## DIRECTIONS:
Going through the entries, how many lines include the string "measured"? Answer only with the number.

════════════════

Crystal & Space group & Theory & Remark & TaAg$_{2}$Cu–TaPd$_{2}$Cu mixing energy (P4/mmm endmembers as reference) [meV atom⁻¹] \\
\hline
Ta$_{4}$Ag$_{7}$PdCu$_{4}$ & #107 & N12 & doubtful & -0.378 \\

With LAK, we obtain for Mg6IrCu2 (space group P-3m1) a ΔEf of -0.12 eV/atom.

Calculations on TlCdRhCl6 (space group P312) with PET-MAD-S 1.6 (machine-learned potential) yield a ΔEf of -1.12 eV/atom.

With PET-OMAD-S (machine-learned potential), we obtain for LaPt2Au (space group P4/mmm) a ΔEf of -0.65 eV/atom.

Calculations on SrTa2Pt2 (space group I4/mmm) with MS1 (remark: doubtful: it includes the strain energy of another functional's geometry) yield a ΔEf of -0.36 eV/atom.

Calculations on W2Ru3Ag3 (space group Amm2) with PET-OMAD-S (machine-learned potential) yield a ΔEf of 0.41 eV/atom.

With AM05, we obtain for Ag4CuSi (space group P4/mmm) a ΔEf of 0.27 eV/atom.

With SCAN+rVV10, we obtain for ordered PbS0.5Se0.5 (space group R-3m) a ΔEf of -0.59 eV/atom.

With MACE-MPA-0 (machine-learned potential), we obtain for Pb2GeSSe2 (space group I4mm) a ΔEf of -0.42 eV/atom.

With MACE-MPA-0 (machine-learned potential), we obtain for Zr2TaSn (space group Cmcm) a ΔEf of -0.25 eV/atom.

With r2SCAN, we obtain for K3AgCl4 (space group Cmmm) a ΔEf of -1.81 eV/atom.

Calculations on Sn3Ge3Se2S2Te2 (space group Cm) with r2SCAN yield a ΔEf of -0.23 eV/atom.

With WC, we obtain for Ba2HfS2Se2 (space group I4/mmm) (remark: doubtful: it includes the strain energy of another functional's geometry) a ΔEf of -1.95 eV/atom.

Computed values

[DFT (PBEsol)] ordered HfTe0.5Se0.5S, freestanding sheet, +1.5% in-plane biaxial strain: conduction band minimum below the vacuum level = 5.00 eV
[AM05] ordered ScSbS1.5Te1.5, freestanding sheet: conduction band minimum below the vacuum level = 4.17 eV
[DFT-LDA] Bi2Te3 (bismuth telluride), freestanding sheet: conduction band minimum below the vacuum level = 4.59 eV
[MS2] VSSe, freestanding sheet, fixed MoSSe cell: conduction band minimum below the vacuum level = 5.52 eV
[DFT (PBEsol)] CdI2 (cadmium iodide), freestanding sheet, +4% in-plane biaxial strain: conduction band minimum below the vacuum level = 3.95 eV
[HSE06@PBE] BiTeI (bismuth telluroiodide), freestanding sheet, +1.5% in-plane biaxial strain (remark: doubtful): conduction band minimum below the vacuum level = 4.15 eV
[rev-vdW-DF2] ZrSe2, sheet: conduction band minimum below the vacuum level = 5.25 eV
[DFT (PBEsol)] SnO, sheet, -0.5% uniaxial strain along a shortest lattice vector: conduction band minimum below the vacuum level = 2.52 eV
[DFT (PBEsol)] Mo3S5Te, freestanding sheet, +0.5% in-plane biaxial strain (remark: doubtful): conduction band minimum below the vacuum level = 3.67 eV
[PBE0@PBE] Ga6Se5S, sheet (remark: doubtful): conduction band minimum below the vacuum level = 2.97 eV
[DFT-LDA] ordered InSe0.5S0.5, freestanding sheet (remark: doubtful): conduction band minimum below the vacuum level = 4.50 eV
[DFT (PBE)] ordered Sb2S1.5Se1.5, freestanding sheet (remark: doubtful): conduction band minimum below the vacuum level = 4.55 eV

Calculated properties

| Formula | Space group | System | Functional | Remark | Result |
|---|---|---|---|---|---|
| Al$_{2}$Cu$_{3}$Ca | #65 | (110) slab | RPBE | on the CaAl side of (110), next to Al and Ca | RPBE energy barrier for dissociative chemisorption of N$_{2}$(g) 0.56 eV; RPBE activation energy for N$_{2}$* dissociation 0.69 eV; N$_{2}$ dissociation TS energy (RPBE) 0.56 eV |
| GaCoLu | #62 | (101) slab | RPBE | on (101), next to Co and Lu | RPBE energy barrier for dissociative chemisorption of N$_{2}$(g) 0.16 eV; RPBE activation energy for N$_{2}$* dissociation 1.18 eV; N$_{2}$ dissociation TS energy (RPBE) 0.16 eV; RPBE dissociative adsorption energy of N$_{2}$ (adjacent fragments) -0.94 eV |
| Rh$_{2}$Er$_{3}$Ge$_{3}$ | #63 | (010) slab | RPBE | on (010), nearest to Ge | RPBE energy barrier for dissociative chemisorption of N$_{2}$(g) 0.99 eV; RPBE activation energy for N$_{2}$* dissociation 1.29 eV; N$_{2}$ dissociation TS energy (RPBE) 0.99 eV; RPBE dissociative adsorption energy of N$_{2}$ (adjacent fragments) -0.49 eV |
| Nb$_{14}$CrO$_{15}$ | #47 | (001) slab | RPBE | on the CrNbO side of (001), next to Cr and Nb | RPBE energy barrier for dissociative chemisorption of N$_{2}$(g) 0.29 eV; RPBE activation energy for N$_{2}$* dissociation 1.25 eV; N$_{2}$ dissociation TS energy (RPBE) 0.29 eV; RPBE dissociative adsorption energy of N$_{2}$ (adjacent fragments) -2.92 eV |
Calculated properties

| crystal | space group | case | method | remark | result | measured |
|---|---|---|---|---|---|---|
| cubic ordered In0.75Al0.25Sb | No. 215 | - | G₀W₀@r²SCAN, with spin-orbit coupling where it matters, at 300 K | - | valence-band density of states mass from G₀W₀ 0.57 m0 | - |
| CaFe2O4-type strontium yttrium oxide | - | temperature: 300, mass of: Sr, mass: 40.1 | Boltzmann equation in r²SCAN, with Sr's mass set to 40.1 | - | wave-like tunneling fraction of the lattice thermal conductivity at 300 K from the Boltzmann transport equation in r2SCAN with the mass of one element altered 10.70 %; four-phonon scattering fraction for heat-carrying modes at 300 K from the Boltzmann transport equation with r2SCAN and an altered atomic mass for one element 10.5 %; phonon MFP at 50% κL accumulation at 300 K from the r2SCAN BTE with the atomic mass of one element modified 20.4 nm; BTE-calculated LTC along the a axis at 300 K using r2SCAN with one element assigned a different mass 3.22 W/mK; κl,b (300 K, BTE, r2SCAN, mass substitution on one element) 8.12 W/mK; κL along c at 300 K (r2SCAN BTE, mass of one atomic species changed) 3.08 W/mK | - |
| spinel magnesium orthogermanate | - | - | r²SCAN0, of the electrons alone, at long wavelengths | - | birefringence Δn 0.000; RI 1.722 | refractive index = 1.768 (spinel, at 589 nm) |
| tetragonal Zn3BeTe4 | No. 121 | carriers: both | PBEsol, with HSE06's band energies | - | momentum scattering time of holes 43 fs; abs(S) at nh = 10¹⁸ cm⁻³ (same model) 410 μV/K; percentage of hole resistivity due to acoustic phonon scattering (rounded to the nearest 5%) 10 %; density of states effective mass m*d of holes from HSE06 bands 0.58 m0; ambipolar charge-carrier mobility (μ_amb) 246.9 cm²/Vs | - |
| orthorhombic Sn2MoO6 | No. 65 | - | HSE06 hybrid DFT | - | net spin moment 0.0 μB/atom | - |
| langasite Ba3Fe3NbSi2O14 | - | - | r²SCAN+U | without scattering by spins | κph,a (300 K, r2SCAN+U BTE) 1.70 W/mK; b-axis lattice thermal conductivity κl at T = 300 K from Boltzmann transport theory at the r²SCAN+U level 1.70 W/mK; κph ∥ c (300 K, BTE, r2SCAN with Hubbard U) 2.70 W/mK; phonon thermal conductivity κph in the direction where it is highest, from the Boltzmann equation with r2SCAN+U at 300 K 2.70 W/mK; average lattice thermal conductivity of the isotopically pure crystal at 300 K (BTE, r2SCAN+U) 2.04 W/mK | - |
| CaBiO3 | P21/c | (110) surface | r²SCAN+rVV10 | - | surface energy 1.0 J/m2 | - |
| orthorhombic Sc2SeS2 | No. 70 | element: S | BSE on r²SCAN | - | BSE core-exciton binding energy of the first S K-edge peak -1.3 eV; S K-edge linear dichroism 0.04 Mb | - |
| monoclinic ZnAl2Se2S2 | No. 5 | - | strained cells' stresses (r²SCAN+rVV10) | - | longitudinal modulus CL as entered in AMSET 91 GPa | - |
| SbI3Br2Cl6 | P-1 | - | HSE06 hybrid DFT | - | calculated Eg 1.8 eV | - |
| rhombohedral mercury(II) arsenate (Hg3(AsO4)2) | No. 166 | - | r2SCAN meta-GGA | - | volume per atom 13 Å³ per atom | Hg3(AsO4)2 (P21/c): volume = 14.58 Å³/atom (298 K, diffraction) |
| ScHfRuRh | F-43m | spin-orbit: if heavy | Ziman's formula (on r²SCAN's electron-phonon coupling, with PBEsol's spin-orbit correction) | - | temperature coefficient of the phonon-limited resistivity at 300 K 0.365 % per K | - |
| tetragonal Na2BaSnS4 | No. 121 | - | r2SCAN meta-GGA | - | shear elastic modulus 13 GPa; Young's modulus 34 GPa | - |
| tetragonal SrAlGeF | No. 129 | - | r2SCAN meta-GGA | - | incompressibility 59 GPa | - |
| trigonal tin ditelluride (SnTe2) | No. 164 | - | HSE06+D3 | - | density ρ 7.16 g cm⁻³; decomposition energy (negative if stable) 53 meV per atom | - |
| rhombohedral As4Te3 | No. 166 | - | r²SCAN+rVV10 | - | volume per atom 26 Å³ per atom | - |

Simulation summary

Crystal  Symmetry  System  Method  Remark  Electron band mass [mₑ]  measured
Cs3ZnBr5  I4/mcm  -1.5% biaxial strain in the (001) plane  r2SCAN  -  0.41  -
La2BiAlO6  C2/m  -  PBEsol  -  1.19  -
Sn2SeTe  Pmn21  -  r2SCAN  -  0.21  -
Be2InN2Cl  P-6m2  -  MS2  -  0.29  -
Sn2AsPCl2  -  atomically thin sheet  PBEsol  -  0.11  -
WMoSe4  P-6m2  +1% biaxial strain in the (0001) plane  GLLB-SC  -  0.54  -
NaBiTi2O6  P4/mmm  -  WC  -  0.66  -
K6ZnSe4  P63mc  -  PBE  -  0.28  -
HfPtS4  P2/m  -  PBE+D3(BJ)  doubtful: the k-points may have missed a band edge, or a crossing of bands  0.41  -
WSeTe  P-6m2  +3% biaxial strain in the (0001) plane, other dimensions held  PBE+D3(BJ)  doubtful  0.44  -
SbPO5  C2/c  +1.2% shear strain between [010] and [100]  optB88-vdW  -  0.65  -
LaLuAl2O6  I-42m  +1% uniaxial strain along [110]  PBE  -  0.76  -
Ga4PAs3  I-42m  -1.5% biaxial strain in the (001) plane  PBE  -  0.04  GaP0.25As0.75 (alloy, F-43m): electron mass = 0.15 m_e (5.7e+18 carriers per cm³, 300 K, n-type, reflectivity and Faraday rotation)
Cs2ThF6  P-62m  -  PBEsol  -  0.98  -
ScInGa2O6  R3  R3 order with 50% unlike pairs  RPBE  -  0.30  -
8H-ZnS  P63mc  -  r2SCAN  -  0.20  ZnS (phase not stated): electron mass = 0.27 m_e
La2LuAlO6  P4/mmm  -  r2SCAN  -  0.64  -
V2Mo2O11  R-3m  -0.5% uniaxial strain along [0001]  PBE+D3(BJ)  -  0.65  -
HfZrO4  Pc  -1.5% biaxial strain in the (001) plane  PBE  -  1.67  -
MgGeO3  I4/mcm  at 7.5 GPa  LDA  -  0.33  -
Mg2SeSO8  Amm2  -  mBJ  -  0.91  -
MgPb3O4  P4mm  -  rev-vdW-DF2  -  0.46  -
Mg3Al2N4  C2/c  +1.2% uniaxial strain along [100]  PBE  -  0.26  -
Zn4SeTe3  P4mm  -  rev-vdW-DF2  -  0.26  -
CdZnF4  -  sheet  PBEsol+D3(BJ)  -  0.57  -
GeF2  Pnma  -  PBE  doubtful: it relaxed to a cell whose proportions differ from the given one's by over 8%  1.02  -
CaZn2P2  P-3m1  +1.5% biaxial strain in the (11-20) plane, other dimensions held  GLLB-SC  -  0.32  -
CdZnTe2  Cm  -1.5% biaxial strain in the (001) plane  r2SCAN  -  0.11  -
SiO2  P6222  -  PBEsol  -  0.52  SiO2 (amorphous): electron mass = 0.5 m_e (film, tunnelling effective mass, thermally grown thin oxide, Fowler-Nordheim tunnelling)
AlCdInO4  R3m  -  LDA  -  0.24  -
Ga3AlO6  Cm  at 4 GPa  PBE  -  0.27  -
HfSnO4  R-3m  -  vdW-DF  -  0.37  -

════════════════

## EXERCISE OUTPUT:
2